• _PASSAGE_:
%%
I have to say that it is a huge regret that I never met him. Sometimes I imagine what it might have been like if we had met, if we’d found ourselves in a room together. I’m sure I would have liked him. Maybe he’d have played the piano for me and I’d have sung – it would have been an amazing moment.
Steve Reich
I have the highest regard for Glenn Gould. I first heard him when the first Goldberg Variations recording came out in the 1950s. That was the time of the Bach revival, and up to that time I had thought that Bach should be played on original instruments – that if you don’t play Bach on a harpsichord how can people possibly take you seriously? And along came this kid and my jaw dropped – I didn’t think anybody could play the piano like that, and I didn’t think anybody could play Bach like that. For me, just as I believe that Stravinsky is the greatest composer of the 20th century, Glenn Gould is the greatest performer in my estimation – he is a line in the sand.
Beyond that, I think Glenn Gould was the first classical musician to really understand recording. He was often castigated; I’ve seen reviews from years back, saying that he cheated, that he didn’t really play those things, that he pasted them together. And this kind of criticism is the most naive. It is as if someone was saying that the only kinds of photographs that are allowed are snapshots, that any of the great photographs we treasure are all phoney, cheating artefacts, which violate the rules of photography.
%%
• _HOW TO COMPLETE THIS TASK_:
Do these statements agree with the text about Glenn Gould? Answer yes or no for each, and quote the deciding words exactly: (a) The first Goldberg Variations recording came out in the 1960s. (b) The speaker who has "the highest regard for Glenn Gould" believes Stravinsky to be the greatest composer of the 20th century. (c) The same speaker considers the criticism that Gould cheated to be well informed.

• _RECORDED INFORMATION_:
%%
| formula | space group | system | functional | remark | result | experimental value |
|---|---|---|---|---|---|---|
| Al3Be6MgCa2P9 | #173 | - | HSE06 | - | theoretical band gap Eg 1.53 eV | - |
| Sb2Si3S6 | I-43m | - | DD-RSH-CAM with spin-orbit coupling | - | theoretical DD-RSH-CAM minimum direct gap minus fundamental gap 0.19 eV | - |
| RhFeCa3O6 | #167 | - | r2SCAN+U | - | average volume per atom 11.8 Å^3/atom | volume 11.94 Å³/atom (diffraction) |
| RuGd3O7 | #36 | - | r2SCAN | the magnetic order is undecided | maximum magnetic moment on an individual atom 6.87 μB; net magnetization 0.56 T; energy of the lowest non-ferromagnetic order relative to the ferromagnetic state -12 meV per magnetic atom | - |
| Sn3TiSb5 | #47 | - | r2SCAN | - | net magnetic moment μ 0.00 μB per atom | - |
| FeWSi | #62 | - | r2SCAN | - | bulk modulus B 229 GPa | - |
| full-Heusler TiCo2Ge | - | - | r2SCAN | - | theoretical band gap Eg 0.00 eV | - |
| Ti2O3 | C2/c | - | r2SCAN+U | - | bulk modulus B 194 GPa | Ti2O3 (R-3c): bulk modulus 207.6 GPa (adiabatic) |
| PtNi2CuO5 | #65 | - | r2SCAN+U | - | ρ 8.00 g cm⁻³; energy above the convex hull of competing phases 33 meV/atom; DOS at the Fermi level 0.22 per eV per atom | - |
| BeH5B | #20 | - | r2SCAN | the crystal is unstable | decomposition energy per H2 released -0.14 eV per molecule | - |
| Pr7Pt3 | P63mc | - | r2SCAN | - | average volume per atom 29.7 Å^3/atom | - |
| TaSnGaS5 | #147 | - | r2SCAN+rVV10 | - | average volume per atom 21.6 Å^3/atom | - |
| Co2GeS4 | Pmn21 | - | HSE06 | - | theoretical band gap Eg 2.84 eV | - |
| Pd8NiSr3(10-11) slab | #160 | - | r2SCAN | - | surface energy γ 1.17 J/m² | - |
| Al4Mg2Se7S | #160 | - | r2SCAN | - | ρ 3.62 g cm⁻³; energy above the convex hull of competing phases 23 meV/atom; E_coh 3.92 eV/atom | - |
| platinum manganese | #123 | - | r2SCAN | - | shear modulus 95 GPa; elastic modulus (E) 243 GPa | - |
| Hf2Nb2Mn6GaAl | P-3m1 | (01-12) surface | r2SCAN | - | vacuum work function 3.81 eV | - |
| TiFeO3F | #9 | - | r2SCAN+U | - | average volume per atom 10.8 Å^3/atom | - |
| Cr7Ge | #123 | - | r2SCAN | - | average volume per atom 13.1 Å^3/atom | - |
| IrMgPb2O6 | #12 | - | r2SCAN | - | ρ 9.68 g cm⁻³; E_coh 4.59 eV/atom | - |
| Fe3Mn | #221 | - | r2SCAN | - | net magnetic moment μ 0.72 μB per atom | - |
| AsTeO4Br | #11 | - | r2SCAN+rVV10 | - | theoretical band gap Eg 3.46 eV | - |
| Sc2MgO4 | #2 | - | r2SCAN+U | - | E_form -3.61 eV/atom | - |
| LiRbSe | #129 | - | r2SCAN | - | theoretical band gap Eg 2.95 eV | - |
| Ta2VO6 | P42/mnm | - | DFT (HSE06) | - | HSE06 generalized Kohn–Sham gap underlying the G₀W₀ calculation 1.55 eV | - |
| ThMnO3 | #62 | - | r2SCAN+U | - | bulk modulus B 146 GPa | - |
| CuSi2N3 | Cmc21 | - | r2SCAN | - | shear modulus 103 GPa; elastic modulus (E) 248 GPa | - |
| Zn3CuMg | #8 | - | r2SCAN | - | theoretical band gap Eg 0.00 eV | - |
| Sr4ON2 | P-1 | - | r2SCAN | - | net magnetic moment μ 0.00 μB per atom | - |
| CoLa2Sb3 | #62 | - | r2SCAN+rVV10 | - | average volume per atom 28.7 Å^3/atom | - |
| AuMgYO3 | #12 | - | r2SCAN | - | E_form -2.50 eV/atom | - |
| Bi2MnCa | #129 | - | r2SCAN | - | average volume per atom 28.3 Å^3/atom | volume 28.05 Å³/atom (diffraction) |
%%
• _COMPLETED TASK_:
(a) No: "the first Goldberg Variations recording came out in the 1950s"
(b) Yes: "I believe that Stravinsky is the greatest composer of the 20th century"
(c) No: "this kind of criticism is the most naive"